Q: What do you see as the opportunities and challenges for seafarers, now and moving forward?

NC: With regards to challenges, crews are going to get smaller as more automation happens. One of the big challenges that will come with that will be social, managing the welfare of a small number of people living on board. The other big challenge with smaller crews is that individuals will need to become multi-disciplined, even more than they are today. There are a lot of autonomous navigation and collision avoidance systems being trialled currently, the logical next step to that is that a Deck Officer could become much less focussed on navigation in the future.

This means you will need people who are closer to an Engineering Officer with some navigation skills. Exactly how that will look I cannot not tell you, but I think that it's going to be a challenge for those in the industry to ensure that they build up the skills required throughout their careers.

The flip side of that is that for those who build up the right skill set there is a massive opportunity. We are building ships that are becoming more technologically advanced. Retaining people with the skills and the knowledge to be able to operate them will become increasingly challenging. Any seafarer that is at the start of their career now, is definitely in a good position if they approach professional development and training in the right way.


Q: One could even say it would be a set of transferrable skills across industries in many ways.

NC: Absolutely, yes.


Q: If you had a crystal ball to look into, where would you see skill sets or requirements going in 5, 10, 25 years?

NC: In 5 years the skill requirements won't change a great deal, principally because of the speed at which the IMO legislates. It's a slow-moving organisation and as far as I know there are no major training updates planned for some time. That said, I think some individual operators will move quicker than the IMO is able to, and that is where you will start to see the requirements changing first.

Looking a little further out, as the industry becomes more and more digitalised, seafarers will need to be not just practical but also quite technical in terms of computing skills. There should be a much closer collaboration between manufacturers building equipment and software for use at sea and the end users feeding into how that equipment is developed. Having an understanding of how software works will become increasingly important for seafarers, as a lot of what is done manually now will go digital, and eventually, go automated.

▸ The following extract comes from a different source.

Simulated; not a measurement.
{"material": "amorphous SiO₂/largely crystalline HfO₂ with an oxide layer of Te", "family": "dipole layers between amorphous silica and largely crystalline hafnia", "design": {"dopant": "Te", "codopant": null, "share": 50}, "added_cations_1e14_per_cm2": {"Te": 7.26}, "method": "Learned potentials made this structure. NEP89 quenched the two films, and PET-MAD relaxed them, and then, with every mass set to 25 u, melted the middle of the stack at 5000 K, held it at 3200 K for 4.5 ps, cooled it to 1400 K in 9 ps and then to 100 K, and relaxed it. r²SCAN at 500 eV (PAW, Γ point, dipole correction) then relaxed it for up to 12 steps, towards 0.12 eV/Å. Atoms tagged 0 stayed where the potentials put them, and those tagged 2 moved as one body. The undoped stacks' and crystalline oxides' values were calculated beforehand in the DFT code, with the same PAW files. A threshold shift is the vacuum step of a blank, which is the same stack with a layer of HfO₂, less this stack's.", "check_against_measurements": "This method missed its check: for six elements, differences between mean shifts were 0.32 V off, where 0.25 was allowed and predicting no change gives 0.44. That supports a large change's direction, and not its size. The other quantities are unchecked. No measured shift was compared for Te.", "limits": "There is no silicon channel, gate metal or fixed charge, and the layer was put at the interface by hand. The potentials have no explicit long-range electrostatics. PET-MAD's energies favour large dipoles more than r²SCAN's do, so it probably exaggerates differences between layers. The slab's free faces can set its gap. The melt's height is fixed by an assumed volume for each oxide, which the added thickness mostly repeats.", "note": "This is one small glass. Its step scatters from glass to glass by 0.6 to 1.2 V, depending on the layer, so only the mean of many is a prediction. A state's shares are as the DFT code divides it among the atoms, and another division would give other shares.", "zero_of_the_shifts": "The blank only adds HfO₂ to HfO₂, which should shift nothing, yet its vacuum step lies 0.26 ± 0.05 V from that of the stack with no layer, for an unknown cause. So the zero of these shifts is unsure by about that much, and those from the blank were mostly more negative than the measured ones.", "threshold_shift_of_all_cells_V": {"mean": -0.907, "standard_error": 0.072, "cells": 128, "mean_from_the_stack_with_no_layer": -0.642}, "r2SCAN": {"vacuum_step_hafnia_less_silica_eV": -1.207, "slab_gap_eV": 3.539, "highest_filled_state_shares": {"Si": 0.0, "O": 0.8, "Hf": 0.03, "Te": 0.16}, "lowest_empty_state_shares": {"Si": 0.02, "O": 0.39, "Hf": 0.04, "Te": 0.55}, "threshold_shift_V": -0.333, "largest_force_left_eV_per_angstrom": 0.074, "dopants": {"Te": {"effective_coordination_number": 3.14, "oxygen_bond_angstrom": 1.901, "share_of_its_oxygens_on_Si": 0.28, "share_of_its_oxygens_on_Hf": 0.6}}, "Si_O_Si_bridges": 42, "oxygens_on_one_Si": 12, "O_O_bonds": 0}, "structure_from_the_learned_potentials": {"cell_angstrom": [10.5, 10.5, 31.0], "elements": "Si O Si O O O O Si Si Si O Si Si O O O O O Si O O O Si Si O O Si O O Si Si O Si O O O O O Si O O Si O O O O O Si Si O O O O Si Si O O O O O O Si Si O O O O Si O Si O O O Hf Hf O Hf Hf O Hf Hf O O O O O O O O O Hf Hf Hf O O O O O O O Hf Hf Hf Hf O O O O Hf O O O Hf O O Hf O O O O O Hf O O O O O Hf O O O O Hf O Hf Hf Hf Hf O O O O O Hf Te O O Te Te O Te O Te O O Te O O O O O Te O O O O O Te", "tags": "111110010000110110011101010101100001001110000101001011000001110010111011222111211211211111222111121211121212111112122212112122121112111112111221111111111111111111111111", "positions_angstrom": [[7.597, 5.11, 9.741], [9.499, 9.814, 12.72], [1.31, 5.718, 12.114], [3.037, 2.086, 12.198], [7.115, 0.894, 9.822], [4.228, 0.771, 6.33], [3.615, 0.023, 8.685], [10.454, 4.977, 9.719], [8.544, 1.323, 6.446], [1.654, 8.799, 6.95], [7.317, 7.693, 6.427], [6.32, 3.353, 6.482], [7.363, 6.638, 12.409], [6.748, 3.774, 10.08], [10.498, 6.438, 8.871], [6.402, 5.631, 13.316], [9.007, 4.418, 9.278], [3.289, 8.769, 6.781], [4.272, 9.977, 7.3], [7.869, 5.868, 11.112], [0.408, 1.624, 12.241], [8.634, 6.947, 13.347], [1.027, 1.058, 6.162], [6.302, 2.3, 9.519], [3.034, 5.487, 8.347], [4.842, 2.094, 10.222], [7.544, 6.204, 7.07], [0.783, 7.066, 12.872], [8.376, 9.32, 8.31], [4.522, 2.545, 11.732], [8.672, 1.962, 14.384], [3.107, 3.1, 7.456], [0.102, 6.146, 7.292], [7.594, 2.522, 5.898], [7.888, 10.376, 6.03], [8.455, 1.683, 12.762], [9.104, 5.886, 6.763], [1.35, 9.315, 8.492], [1.878, 1.021, 11.961], [9.544, 0.295, 10.437], [0.025, 5.123, 11.322], [2.081, 4.222, 7.992], [1.308, 1.248, 7.767], [0.946, 4.78, 6.984], [2.177, 1.953, 5.383], [4.628, 3.919, 14.615], [8.712, 1.345, 8.091], [9.186, 9.698, 14.301], [7.343, 9.203, 7.03], [6.665, 4.953, 6.49], [5.604, 2.062, 12.772], [1.139, 9.95, 5.903], [3.932, 8.344, 12.375], [3.384, 6.359, 9.727], [8.544, 0.18, 9.214], [5.803, 9.532, 7.422], [6.145, 2.661, 7.961], [0.892, 7.412, 6.642], [7.179, 6.339, 8.649], [7.242, 2.108, 15.104], [1.157, 3.927, 9.313], [9.551, 0.762, 11.998], [2.012, 0.276, 8.878], [4.918, 3.121, 5.645], [2.413, 5.934, 10.969], [10.025, 1.533, 5.801], [1.844, 0.614, 10.414], [10.106, 7.057, 14.002], [4.924, 6.374, 10.434], [3.613, 2.255, 6.156], [3.349, 7.957, 9.556], [7.589, 9.481, 14.554], [2.064, 9.632, 23.768], [9.07, 7.96, 24.898], [0.331, 5.524, 23.29], [0.303, 6.716, 21.311], [9.102, 2.576, 22.671], [0.924, 3.955, 14.933], [9.079, 4.534, 23.795], [3.91, 4.29, 19.858], [5.616, 7.462, 21.003], [7.32, 6.716, 25.026], [2.068, 2.576, 15.661], [7.23, 1.096, 22.462], [5.568, 1.568, 24.472], [7.112, 8.746, 21.355], [8.561, 7.623, 19.081], [4.006, 8.715, 21.351], [3.544, 5.51, 18.183], [4.001, 1.08, 22.453], [3.811, 0.233, 24.305], [7.312, 0.232, 24.317], [5.567, 7.969, 24.892], [3.929, 6.098, 21.226], [3.786, 3.635, 22.214], [5.199, 7.712, 19.024], [1.718, 9.604, 20.873], [3.822, 9.155, 25.608], [9.469, 0.636, 14.984], [9.07, 1.564, 24.488], [0.342, 0.544, 20.271], [2.627, 1.411, 17.201], [3.592, 0.098, 20.671], [3.831, 5.527, 23.288], [5.837, 4.934, 19.096], [2.069, 1.568, 24.47], [7.325, 6.187, 21.327], [2.059, 7.062, 23.091], [5.72, 0.491, 18.098], [1.974, 4.529, 20.347], [9.077, 1.684, 20.67], [5.467, 2.916, 20.591], [2.001, 2.618, 22.632], [5.581, 4.541, 23.785], [9.446, 9.56, 20.957], [0.31, 0.23, 24.315], [5.561, 7.061, 23.086], [3.82, 6.714, 25.029], [0.068, 9.782, 18.638], [0.316, 9.15, 25.617], [5.645, 0.256, 20.15], [7.656, 0.071, 20.682], [7.31, 9.153, 25.617], [0.818, 1.747, 18.517], [2.08, 4.538, 23.787], [0.321, 6.71, 25.035], [7.361, 3.602, 22.279], [7.335, 5.525, 23.288], [0.282, 3.64, 22.239], [3.061, 3.072, 18.46], [2.341, 7.7, 19.086], [5.569, 9.633, 23.756], [5.327, 1.992, 14.752], [2.122, 1.644, 20.796], [1.068, 3.698, 18.846], [8.938, 7.598, 21.058], [5.573, 2.678, 22.731], [2.066, 7.964, 24.897], [3.654, 0.203, 18.622], [9.789, 4.775, 18.958], [0.297, 1.102, 22.496], [9.073, 7.057, 23.09], [9.064, 9.628, 23.771], [2.139, 7.654, 21.065], [7.024, 3.584, 19.605], [10.476, 7.253, 17.428], [10.113, 8.479, 14.816], [3.083, 9.503, 14.358], [3.73, 7.321, 17.916], [5.828, 9.488, 16.727], [4.513, 5.265, 13.318], [2.352, 10.31, 15.92], [4.951, 8.358, 10.829], [4.624, 1.558, 16.632], [7.538, 7.244, 16.355], [9.147, 8.922, 17.802], [10.401, 5.843, 15.002], [7.71, 10.25, 18.652], [1.849, 4.712, 13.278], [1.981, 10.294, 13.019], [6.595, 7.983, 12.026], [9.592, 5.623, 17.21], [9.662, 3.193, 14.635], [0.773, 4.571, 16.938], [6.692, 2.288, 18.269], [4.563, 0.128, 14.231], [4.448, 4.188, 11.778], [6.384, 8.279, 15.404]]}, "structure_after_r2SCAN": {"cell_angstrom": [10.5, 10.5, 31.0], "elements": "Si O Si O O O O Si Si Si O Si Si O O O O O Si O O O Si Si O O Si O O Si Si O Si O O O O O Si O O Si O O O O O Si Si O O O O Si Si O O O O O O Si Si O O O O Si O Si O O O Hf Hf O Hf Hf O Hf Hf O O O O O O O O O Hf Hf Hf O O O O O O O Hf Hf Hf Hf O O O O Hf O O O Hf O O Hf O O O O O Hf O O O O O Hf O O O O Hf O Hf Hf Hf Hf O O O O O Hf Te O O Te Te O Te O Te O O Te O O O O O Te O O O O O Te", "tags": "111110010000110110011101010101100001001110000101001011000001110010111011222111211211211111222111121211121212111112122212112122121112111112111221111111111111111111111111", "positions_angstrom": [[7.598, 5.115, 9.744], [9.488, 9.748, 12.722], [1.324, 5.659, 12.127], [3.038, 2.001, 12.213], [7.118, 0.9, 9.819], [4.228, 0.771, 6.33], [3.615, 0.023, 8.685], [10.452, 4.976, 9.723], [8.544, 1.323, 6.446], [1.654, 8.799, 6.95], [7.317, 7.693, 6.427], [6.32, 3.353, 6.482], [7.378, 6.469, 12.499], [6.746, 3.78, 10.09], [10.498, 6.438, 8.871], [6.523, 5.306, 13.325], [9.004, 4.418, 9.282], [3.289, 8.769, 6.781], [4.272, 9.977, 7.3], [7.873, 5.907, 11.096], [0.403, 1.561, 12.261], [8.666, 6.799, 13.402], [1.027, 1.058, 6.162], [6.3, 2.305, 9.523], [3.034, 5.487, 8.347], [4.847, 2.087, 10.231], [7.544, 6.204, 7.07], [0.808, 7.005, 12.899], [8.376, 9.32, 8.31], [4.518, 2.468, 11.758], [8.684, 1.878, 14.413], [3.107, 3.1, 7.456], [0.102, 6.146, 7.292], [7.594, 2.522, 5.898], [7.888, 10.376, 6.03], [8.454, 1.622, 12.792], [9.104, 5.886, 6.763], [1.35, 9.315, 8.492], [1.869, 0.951, 11.977], [9.529, 0.27, 10.448], [0.025, 5.095, 11.329], [2.081, 4.222, 7.992], [1.308, 1.248, 7.767], [0.946, 4.78, 6.984], [2.177, 1.953, 5.383], [4.655, 3.778, 14.68], [8.712, 1.345, 8.091], [9.19, 9.619, 14.306], [7.343, 9.203, 7.03], [6.665, 4.953, 6.49], [5.591, 1.949, 12.794], [1.139, 9.95, 5.903], [3.83, 8.291, 12.374], [3.395, 6.331, 9.743], [8.544, 0.18, 9.214], [5.803, 9.532, 7.422], [6.145, 2.661, 7.961], [0.892, 7.412, 6.642], [7.179, 6.339, 8.649], [7.253, 1.98, 15.142], [1.155, 3.926, 9.308], [9.544, 0.705, 12.016], [2.012, 0.276, 8.878], [4.918, 3.121, 5.645], [2.408, 5.9, 10.968], [10.025, 1.533, 5.801], [1.836, 0.572, 10.423], [10.142, 6.974, 14.036], [4.922, 6.292, 10.48], [3.613, 2.255, 6.156], [3.413, 7.934, 9.583], [7.597, 9.396, 14.556], [2.077, 9.551, 23.818], [9.083, 7.88, 24.948], [0.344, 5.443, 23.34], [0.32, 6.672, 21.358], [9.12, 2.496, 22.724], [0.931, 3.878, 14.953], [9.092, 4.454, 23.846], [3.92, 4.268, 19.799], [5.637, 7.379, 21.051], [7.333, 6.635, 25.076], [2.068, 2.497, 15.676], [7.247, 1.022, 22.517], [5.581, 1.488, 24.522], [7.12, 8.676, 21.432], [8.516, 7.572, 19.152], [4.03, 8.652, 21.398], [3.66, 5.49, 18.109], [3.992, 1.006, 22.505], [3.824, 0.152, 24.355], [7.325, 0.152, 24.367], [5.58, 7.888, 24.942], [3.958, 6.025, 21.262], [3.789, 3.554, 22.302], [5.194, 7.707, 19.078], [1.746, 9.525, 20.891], [3.835, 9.074, 25.658], [9.488, 0.552, 14.993], [9.083, 1.484, 24.538], [0.352, 0.446, 20.309], [2.625, 1.325, 17.209], [3.61, 0.038, 20.714], [3.843, 5.446, 23.338], [5.894, 4.923, 19.169], [2.082, 1.488, 24.52], [7.344, 6.111, 21.385], [2.072, 6.981, 23.142], [5.734, 0.446, 18.149], [2.008, 4.531, 20.314], [9.1, 1.606, 20.716], [5.461, 2.895, 20.632], [2.021, 2.531, 22.692], [5.594, 4.46, 23.835], [9.458, 9.483, 21.025], [0.322, 0.15, 24.365], [5.574, 6.98, 23.136], [3.833, 6.633, 25.079], [0.021, 9.686, 18.687], [0.329, 9.07, 25.667], [5.657, 0.217, 20.206], [7.661, -0.006, 20.752], [7.322, 9.073, 25.667], [0.852, 1.63, 18.54], [2.092, 4.458, 23.837], [0.334, 6.629, 25.085], [7.374, 3.52, 22.339], [7.348, 5.444, 23.338], [0.301, 3.567, 22.27], [3.047, 3.038, 18.448], [2.368, 7.57, 19.134], [5.582, 9.553, 23.806], [5.348, 1.839, 14.776], [2.124, 1.598, 20.828], [1.052, 3.594, 18.903], [8.954, 7.528, 21.119], [5.576, 2.607, 22.788], [2.079, 7.883, 24.947], [3.669, 0.14, 18.66], [9.772, 4.67, 18.988], [0.314, 1.016, 22.548], [9.086, 6.977, 23.14], [9.077, 9.547, 23.821], [2.175, 7.576, 21.112], [7.027, 3.533, 19.658], [10.444, 7.158, 17.518], [10.119, 8.406, 14.826], [3.062, 9.395, 14.358], [3.757, 7.316, 17.944], [5.912, 9.472, 16.754], [4.625, 5.127, 13.408], [2.382, 10.223, 15.927], [4.962, 8.246, 10.926], [4.627, 1.47, 16.654], [7.513, 7.17, 16.341], [9.104, 8.837, 17.86], [10.477, 5.788, 15.062], [7.719, 10.201, 18.718], [1.848, 4.641, 13.289], [1.972, 10.249, 13.063], [6.441, 7.751, 12.313], [9.606, 5.526, 17.254], [9.66, 3.123, 14.674], [0.766, 4.464, 16.985], [6.65, 2.272, 18.312], [4.578, -0.03, 14.258], [4.432, 4.106, 11.861], [6.374, 8.237, 15.424]]}, "run_times": ["melt and quench of 2 cells with the learned potential PET-MAD, 64 runs (168 atoms): 2,813 to 6,024 s each on 4 vCPUs (AMD EPYC, Intel Xeon).", "r²SCAN relaxation, 128 runs (168 atoms): 122 to 810 s each on 16 vCPUs (AMD EPYC, Intel Xeon).", "HSE06 single point, 4 runs (168 atoms): 427 to 714 s each on 16 vCPUs (AMD EPYC, Intel Xeon)."]}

Looking even further out, a blended approach that covers not only skills around navigation and cargo work but also engineering will be required. Going back a few decades, we used to have dual tickets where you could train as a navigator and engineer. I think we could go back to that system because it will become a requirement that the small number of people on board can not only navigate but also maintain all of the ship’s complex systems.


Q: Any other predictions?

 NC: When thinking about the crew of the future, it’s important to not just think about how digitalisation will transform the roles of seafarers, but also about how the role of crew management will change in the next few decades. Managing crew travel, certificates, and scheduling will change more quickly than what goes on a ship typically because these are less legally stringent areas and there are a lot of improvements to be made. For example, there is a digital marine travel app called C Teleport that stops crewing departments having to make endless phone calls to book the travel for seafarers joining or leaving ship. They can just do it with a few swipes in an app. That's the sort of innovation that's going to happen more in crew management. It will create massive efficiency savings but it's not quite as sexy as autonomous ships, so it is rarely talked about.